*TASK STATEMENT*
Answer these about the post on setting up a standby server:
(a) What mode did the writer leave off?
(b) What command started the slave?
(c) What wal_level does the warning say the WAL was generated with?
*** Opening READING TEXT ***
I setup a hot standby master and slave following instructions at:

http://michael.otacoo.com/postgresql-2/postgres-9-1-setup-a-synchronous-stand-by-server-in-5-minutes/

I left archive mode off.

When I started the slave without the master running I got the following
output:

$ postgres -D gsd-replica/
LOG: database system was interrupted while in recovery at log time
2012-04-25 12:01:33 UTC
HINT: If this has occurred more than once some data might be corrupted and
you might need to choose an earlier recovery target.
LOG: entering standby mode
WARNING: WAL was generated with wal_level=minimal, data may be missing
HINT: This happens if you temporarily set wal_level=minimal without taking
a new base backup.
*** Closing READING TEXT ***
*** Opening INFORMATION GIVEN ***
O13 -0.00528 0.00023 0.00181
O14 -0.00085 0.00238 0.00364
O15 -0.00732 0.00563 0.00008
O16 -0.01128 -0.00921 0.04014
O17 0.00289 0.00558 0.00010
O18 -0.00721 -0.00897 0.00053
O19 -0.00125 -0.00188 0.00002
O20 -0.00207 0.00194 0.00169
O21 0.00130 0.00286 0.00097
O22 -0.03957 0.01510 -0.01238
O23 -0.00206 0.00055 0.00214
O24 -0.00273 -0.00140 -0.00024
O25 0.00256 0.00224 -0.00526
O26 0.00031 -0.00174 0.00421
O27 0.00065 -0.00061 0.00025
O28 -0.00034 -0.00228 0.00310
O29 0.00416 0.00429 -0.00011
O30 -0.00031 0.00102 -0.00039
O31 -0.00027 -0.00134 0.00050
O32 0.00252 -0.00021 -0.00007
O33 0.00064 0.00093 -0.00098
O34 0.00063 -0.00076 0.00155
O35 0.00230 -0.00348 -0.00193
O36 0.00011 -0.00280 0.00011
Se1 0.00661 0.00196 -0.00286
Se2 0.00379 -0.00128 -0.00038
Se3 -0.00772 -0.00026 0.00495
Se4 -0.00529 -0.00319 0.00293
Se5 -0.00067 0.00403 -0.00003
Se6 -0.17833 -0.33618 -0.03392
Se7 0.00365 -0.01208 -0.00403
Se8 0.00556 0.01584 0.00069
Se9 -0.00083 -0.00704 -0.00074
Se10 -0.00001 0.00202 -0.00462
Se11 0.00030 0.00292 -0.00203
Se12 0.00170 -0.00227 -0.00033
Sr1 0.00970 -0.00355 -0.00406
Sr2 -0.01419 -0.01538 -0.00745
Sr3 -0.00039 0.00024 0.00049
Sr4 -0.00431 0.01050 -0.00389
Cd1 0.00063 -0.00166 -0.00060
Cd2 -0.00014 0.00215 0.00109
Cd3 0.00103 0.00079 0.00034
Cd4 -0.00374 0.00396 0.00416
Eu1 -0.00216 -0.00739 -0.00508
Eu2 0.00483 0.00244 0.00656
Eu3 -0.00843 -0.00735 -0.00236
Eu4 0.00164 0.00077 -0.00237

O7 moved by 0.00224 0.00085 0.01481; energy -168580.064757
O1 -0.00092 0.00030 0.00101
O2 -0.00052 0.00176 -0.00548
O3 -0.00329 0.00665 0.00581
O4 -0.00029 0.00039 0.00224
O5 -0.00002 -0.00066 0.00101
O6 0.00350 -0.00222 0.00268
O7 -0.07498 -0.05804 -0.07549
O8 -0.00165 -0.00073 -0.00260
O9 -0.00126 0.00255 -0.00507
O10 0.00184 0.00003 0.00227
O11 -0.00141 0.00043 0.00418
O12 0.00107 0.00026 0.00423
O13 0.00363 0.00114 -0.00234
O14 -0.00029 0.00005 0.00062
O15 -0.00024 0.00161 -0.00064
O16 -0.01385 -0.03232 -0.01526
O17 -0.00299 -0.00021 0.00007
O18 0.00277 0.00276 -0.00019
O19 0.00031 -0.00051 0.00073
O20 -0.00069 0.00067 0.00212
O21 0.00169 0.00003 0.00265
O22 0.01998 0.00735 -0.00502
O23 -0.00037 0.00104 0.00059
O24 -0.00061 0.00020 -0.00054
O25 -0.00111 0.00108 0.00355
O26 -0.00047 -0.00134 0.00304
O27 0.00003 0.00058 0.00106
O28 -0.00019 -0.00283 0.00232
O29 -0.00226 0.00096 -0.00027
O30 -0.00124 0.00013 0.00200
O31 0.00046 0.00077 0.00113
O32 0.00154 -0.00310 -0.00162
O33 0.00255 -0.00077 0.00228
O34 0.00050 -0.00046 0.00225
O35 0.00039 -0.00031 -0.00207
*** Closing INFORMATION GIVEN ***
*SOLVED PROBLEM*
(a) Archive mode
(b) postgres -D gsd-replica/
(c) wal_level=minimal